In lieu of a better term, behavior-driven system administration is the application of BDD principles to system administration, primarily building and maintaining systems.
The RSpec Book by David Chelimsky et al presents BDD as using the tools Cucumber and RSpec. Cucumber is used to describe and test the feature to be implemented and then RSpec is used to test the implementation while it is being built.

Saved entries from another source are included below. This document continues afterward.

Calculated properties

At the r²SCAN level, hexagonal TaB2 shows an ε″ (interband, 0.5 eV) of 48, an ε″ (interband, 0.75 eV) of 25, an ε″ (interband, 1 eV) of 21, an ε″ (interband, 1.25 eV) of 17, an ε″ (interband, 1.5 eV) of 17 and an ε″ (interband, 2 eV) of 16.

According to r²SCAN+rVV10, SrLa5As6 (C2/m, #12) has an ε″ (interband, 0.5 eV) of 9.8, an ε″ (interband, 0.75 eV) of 6.4, an ε″ (interband, 1 eV) of 7.6, an ε″ (interband, 1.25 eV) of 7.8, an ε″ (interband, 1.5 eV) of 7.4 and an ε″ (interband, 2 eV) of 6.4.

At the r²SCAN level, MgPtIn4 (I4/mcm, #140) shows an ε″ (interband, 3 eV) of 15 and an ε″ (interband, 5 eV) of 4.2.

At the r²SCAN level, Zr2IrPd (P21/m, #11) shows an ε″ (interband, 0.5 eV) of 65, an ε″ (interband, 0.75 eV) of 45, an ε″ (interband, 1 eV) of 35, an ε″ (interband, 1.25 eV) of 30, an ε″ (interband, 1.5 eV) of 24 and an ε″ (interband, 2 eV) of 19.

Pt4In3Tl [Fmmm] / DFT (PBEsol) / computed bandgap energy 0.00 eV
Sn3PtS7Te [R3m], ε_[0001] = +1%, uniaxial / LC-ωPBE / computed bandgap energy 5.58 eV
ScNi4Cu [F-43m] / M06-SX / computed bandgap energy 0.00 eV
AgPbSeF [P4/nmm] / DFT (r2SCAN) / computed bandgap energy 1.52 eV
VNi3Se4 [P-42m], +2% equibiaxial strain in (001), other strain components zero / DFT (PBEsol) / computed bandgap energy 0.00 eV
Pr2Zr2O5S2 [I4/mmm], (001) plane strained biaxially by +3% / hybrid DFT (HSE06) / computed bandgap energy 3.30 eV
TiFeAs [P-62m] / PBEsol+SOC / computed bandgap energy 0.00 eV
Sn2As2Se5 [P-3m1], under +3% shear between [1-100] and [0001] / HSE03 / computed bandgap energy 0.28 eV
Nb2Co2Al [Immm] / DFT (r2SCAN) / computed bandgap energy 0.00 eV
Pt2CuAl4 [I4/mmm], constrained to the Co2CuAl4 lattice / DFT (r2SCAN) / computed bandgap energy 0.00 eV
MoMnIr2 [P4/mmm] / WC / computed bandgap energy 0.00 eV
Ta6FeBi2 [P-62m], constrained to the Zr6FeBi2 lattice / r2SCAN-L / computed bandgap energy 0.00 eV
BaDyO6I [P312] / SCAN+rVV10 / computed bandgap energy 0.00 eV
WSe3O12 [C2], ε_[001] = +1%, uniaxial / hybrid DFT (HSE06) / computed bandgap energy 1.59 eV
TiIrCo4 [F-43m], ε_[001] = -1.2%, uniaxial / DFT (r2SCAN) (remark: doubtful) / computed bandgap energy 0.00 eV
MgIn2SnAs4 [Fmm2] / hybrid DFT (HSE06) / computed bandgap energy 0.90 eV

Computed values

Within optB88-vdW, Hf2ZrTa3Ti6 in Cmmm is found to have a density of electronic states g(E) within roughly 0.4 eV on either side of the Fermi level of 1.514 states/eV per atom.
{"compound": "Co₄GeSi₃", "space_group": "R3", "system": "+0.5% biaxial strain parallel to (0001)", "method": "PBEsol", "volume [Å³ per atom]": 11.0}
{"compound": "InGaTe2", "space_group": "R3m", "method": "PBE+D3(BJ)", "volume [Å³ per atom]": 32.3}
{"compound": "VW", "space_group": "Pm3̄m", "method": "PBEsol", "volume [Å³ per atom]": 14.2}
{"compound": "Al6S7", "space_group": "P21/m", "method": "PBEsol", "volume [Å³ per atom]": 17.8}
{"compound": "Na₄GeO₄", "space_group": "P1̄", "method": "PET-OMAD-S (machine-learned potential)", "volume [Å³ per atom]": 13.7}
{"compound": "AgGaS2", "space_group": "P-6m2", "method": "PBE+D3(BJ)", "volume [Å³ per atom]": 22.9, "lab value": "AgGaS2 (I-42d): volume = 21.30 Å³/atom (diffraction)"}
{"compound": "Zn₃SeTe₂", "space_group": "P3m1", "method": "PBE+D3", "volume [Å³ per atom]": 26.8}
{"compound": "ZrNbN₂", "space_group": "P6̄m2", "method": "PBE", "volume [Å³ per atom]": 11.3}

Simulation summary

With HSE, we obtain for the copper magnesium indium telluride CuMgInTe3 [Cm, monoclinic] a theoretical bandgap energy of 1.42 eV.
In the lab, Bi2CuO4 (phase not stated) shows a band gap of 1.5 eV (photocathode material). Calculations on copper bismuth oxide (Bi2CuO4) [P42/mbc, tetragonal] with r²SCAN yield a theoretical bandgap energy of 1.40 eV.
DFT results

[r²SCAN+rVV10 with HSE06 band edges] monoclinic La2Si2O7(011) grown on hexagonal WS2(0001): VBO (La2Si2O7 − WS2) = -0.324 eV, CBO (La2Si2O7 − WS2) = 5.12 eV
[r²SCAN+rVV10] film of trigonal IrGe4(10-11) on cubic LaZn(110), coincidence cell 2: work of separation per unit area = 2.41 J/m^2, shortest nearest-neighbour distance across the interface = 2.45 angstrom, contact potential V_c = 1.50 eV
[r2SCAN meta-GGA] MnFe4Ga in P-1, No. 2: max. atomic moment = 3.43 Bohr magnetons, J_s = 2.15 T, absolute DOS spin polarization at E_F = 42 %, E(lowest non-FM order) − E(FM) = 59 meV per magnetic atom
[r²SCAN+rVV10 with HSE06 band edges] tetragonal MgF2(100) grown on cubic perovskite SrMnO3(110): VBO (MgF2 − SrMnO3) = -3.08 eV, CBO (MgF2 − SrMnO3) = 4.60 eV
[r²SCAN+rVV10] film of face-centered cubic Ag(111) on monoclinic ScTaO4(110), coincidence cell 2: shortest nearest-neighbour distance across the interface = 2.38 angstrom, interface dipole potential step ΔV = 0.434 eV
[r²SCAN+rVV10] film of cubic Co2MnSi(110) on NaCl-type KH(100), coincidence cell 2 (remark: this method failed a lab check: work of separation): work of separation per unit area = 0.768 J/m^2
[r²SCAN+rVV10] MgGa2SnN4 in Pmn21, No. 31: atomic volume = 12.5 Å^3/atom
[r²SCAN+rVV10 with HSE06 band edges] α-Ga(111) contact on orthorhombic NaAlF4(010) (remark: this method failed a lab check: a barrier's change between two metals on one substrate): Φ_Bn = 3.58 eV, Φ_Bp = 5.71 eV
[r²SCAN+rVV10 with HSE06 band edges] marcasite-type NiSb2(010) contact on α-BaCu2Se2(001) (remark: this method failed a lab check: a barrier's change between two metals on one substrate): Φ_Bn = 1.14 eV, Φ_Bp = 0.550 eV
[r²SCAN+rVV10] film of orthorhombic ScAlN2(010) [wurtzite (10-10)] on t-ZrO2(001): work of separation per unit area = 2.07 J/m^2, shortest nearest-neighbour distance across the interface = 2.06 angstrom, interface dipole potential step ΔV = -1.94 eV
[r²SCAN with HSE06 band edges] CdS(0001) contacted by V (remark: this method failed a lab check: a barrier's change between two contacts on one III–V crystal; this method failed a lab check: a barrier's change between two nitrides or other such compounds on Si or Ge): Φ_Bn = -0.00794 eV, Φ_Bp = 2.17 eV
[r²SCAN+rVV10] film of hexagonal Mg(0001) on orthorhombic Mo2C(010), coincidence cell 2: work of separation per unit area = 2.93 J/m^2, shortest nearest-neighbour distance across the interface = 2.19 angstrom, contact potential V_c = -0.382 eV
[r²SCAN+rVV10 with HSE06 band edges] body-centered cubic Nb(111) contact on monoclinic Lu2SiO5(11-1) (remark: this method failed a lab check: a barrier's change between two metals on one substrate): Φ_Bn = 2.00 eV, Φ_Bp = 4.52 eV
[r²SCAN+rVV10 with HSE06 band edges] P63/mmc Ho(0001) on Ia-3 Dy2O3(110), fit 2 (remark: this method failed a lab check: a barrier's change between two metals on one substrate; 4f levels left out): Φ_Bn = 0.776 eV, Φ_Bp = 4.72 eV
[r²SCAN+rVV10] Im-3m Na(111) on Pmmn Ag3Sn(100): work of separation per unit area = 1.02 J/m^2, shortest nearest-neighbour distance across the interface = 2.93 angstrom, contact potential V_c = -1.87 eV
[r2SCAN meta-GGA] AlHf4N3 in P63/mmc: E_form = -1.54 eV/atom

Calculated properties

delafossite CuInO2 (R-3m), (11-20) surface, 6.6 Å film / r2SCANh / CBM depth below vacuum: 3.82 eV
wurtzite boron phosphide, (10-10) facet, 5.5 Å film / PBEsol / CBM depth below vacuum: 4.59 eV
cadmium antimonide (CdSb) (Pbca), (001) facet, 13.1 Å film / PBE+D3(BJ) / CBM depth below vacuum: 3.99 eV
BiSbSe<sub>2</sub>Te, S<sub>Se</sub> center (next to 1 Bi and 2 Sb) in a sheet, 1 in 8 / PBE+D3(BJ) (remark: doubtful) / CBM depth below vacuum: 4.67 eV
lanthanum lutetium oxide (LaLuO<sub>3</sub>) (P2<sub>1</sub>/m), (010) facet, 7.5 Å film / PBEsol (remark: doubtful: the cells may differ in a second way, such as a distortion that only some of them made, so their differences needn't come from the stated change) / CBM depth below vacuum: 1.44 eV
Sb2AsS2 (C2/m), (110) surface, 3.7 Å film / PBEsol / CBM depth below vacuum: 4.89 eV
PtS2 (P-3m1), sheet, 2 layers / PBE / CBM depth below vacuum: 4.73 eV
CdZn<sub>2</sub>Se<sub>3</sub> (P6<sub>3</sub>mc), (10-10) facet, 7.1 Å film / PBEsol / CBM depth below vacuum: 4.09 eV
yttrium orthoaluminate (YAlO<sub>3</sub>) (R-3c), (11-20) facet, 7.9 Å film / PBEsol / CBM depth below vacuum: 2.49 eV
BiSbTe<sub>3</sub> (R3m), atomically thin sheet, 2 layers / PBE+D3 (remark: doubtful) / CBM depth below vacuum: 4.19 eV
wurtzite mercury telluride (P6<sub>3</sub>mc), (10-10) facet, 4.0 Å film / PBEsol / CBM depth below vacuum: 4.03 eV [measured: HgTe (F-43m): electron affinity 5.5 eV]
ordered ZnS<sub>0.2</sub>Se<sub>0.8</sub> (I-4m2), (100) facet, 7.9 Å film / PBEsol / CBM depth below vacuum: 3.77 eV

First-principles data

pair of neutral Cu and Ru atoms in vacuum, lowest state identified, atoms colliding head-on, vs. initial relative kinetic energy by scalar-relativistic MP2 (remark: not checked against measurements) → closest-approach distance at 1 eV 1.815 Å, closest-approach distance at 3 eV 1.705 Å, closest-approach distance at 300 eV 0.817 Å, closest-approach distance at 1000 eV 0.607 Å, closest-approach distance at 3000 eV 0.434 Å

DFT results

formula; space group; method; remark; cell volume per atom [Å³/atom]
tetragonal InPd₃Pt₄; I4/mmm, tetragonal; hybrid DFT (HSE06); -; 15.5
RaSrO2; R-3m; DFT (r2SCAN); -; 20.2
trigonal AsP; P3̄m1, trigonal; DFT (LDA); doubtful: it relaxed to a cell whose proportions differ from the given one's by over 8%; 20.3
trigonal HgS₅SeZn₅; P3m1, trigonal; DFT (PBEsol); -; 20.7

DFT results

According to PBEsol, harmonic, KTb2CuS4 (Cmcm) has a mean force constant of Cu (PBEsol) of 73 N/m.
Calculated properties

Formula & Symmetry & System & Theory & Result \\
\hline
LaTaO4 & P2/c & - & HSE06 & formation energy -3.41 eV per atom \\
Sn$_{2}$Cr$_{3}$V$_{3}$ & R-3, #148 & 2/2 superlattice & r2SCAN & density 8.013 g/cm³; mean distance to the nearest neighbour 2.460 Å; lattice constant a 6.848 Å; lattice constant c 16.72 Å; mean distance from V to its 14 nearest neighbours 2.816 Å; mean distance from Cr to its 14 nearest neighbours 2.806 Å \\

DFT results

layered LiCoO2 in R-3m / r2SCAN+U (remark: the highest polar mode's) / ω_TO(Γ): 616 cm^-1
ClNa / RPBE / ω_TO(Γ): 130 cm^-1 [lab value: zone-centre TO phonon 160 cm⁻¹ (infrared absorption maximum, rounded value)]
LiNiPO4 in Pnma / r2SCAN+D3 (remark: the highest polar mode's) / ω_TO(Γ): 1139 cm^-1
TeYb in Fm-3m / RPBE / ω_TO(Γ): 99.8 cm^-1 [lab value: zone-centre TO phonon 98 cm⁻¹ (IR)]
rocksalt EuTe / rev-vdW-DF2 / ω_TO(Γ): 119 cm^-1 [lab value: zone-centre TO phonon 111.7 cm⁻¹ (2 K, IR measurements)]
B1 ClLi / PET-OMAD, harmonic, on a structure that the potential relaxed and DFT didn't / ω_TO(Γ): 199 cm^-1 [lab value: zone-centre TO phonon 191 cm⁻¹ (table mostly at 300 K)]
CoO3Ti in R-3 / B3LYP (remark: the highest polar mode's) / ω_TO(Γ): 683 cm^-1
Mg2Si in Fm-3m / rev-vdW-DF2 / ω_TO(Γ): 275 cm^-1 [lab value: zone-centre TO phonon 271 cm⁻¹ (300 K, dispersive Fourier reflection spectroscopy)]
Computed values

[r2SCAN+rVV10] Pb2BiTaO6 [Pmm2]: mean electron mass = 0.54 electron masses
[revPBE] Mg2HfZrO6 [P4/mmm]: mean electron mass = 0.26 electron masses
[DFT-LDA] HgZnS2 [P3m1]: mean electron mass = 0.06 electron masses
[MS2] In6Se5S, 2D slab, isotropic in-plane strain of +1%: mean electron mass = 0.20 electron masses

In Test-Driven Infrastructure with Chef, Stephen Nelson-Smith states that RSpec is not used in his example in the book because "there's no point in unit testing a declarative system." On one hand, I can agree with the statement. Somewhere, I read software developers saying that you should test your application but not worry about testing the platform.1
On the other hand, I disagree. I think RSpec can be useful when testing a declarative system but my rationale has less to do with testing than with auditing.2 I see Cucumber and RSpec tests as filling two different roles: Cucumber verifies the system's behavior. RSpec verifies the system's state.3 This also lets me use the Cucumber features to document the system's behavior and RSpec scenarios to document the system's state. (As pointed out in one of the BoF sessions at LISA 2011, Puppet manifests don't themselves work as documentation of a system.)
I am currently working on building a new system where I hope to test this. I have RSpec scripts written for making sure Puppet is set up and correctly configured but I haven't completed the Cucumber feature for Puppet to verify it's behavior so I can't show how this works in practice. When I have a full example, including a working Cucumber feature and Puppet config, I'll make another post and walk through it. (Or if it doesn't work out, I'll point that out too.)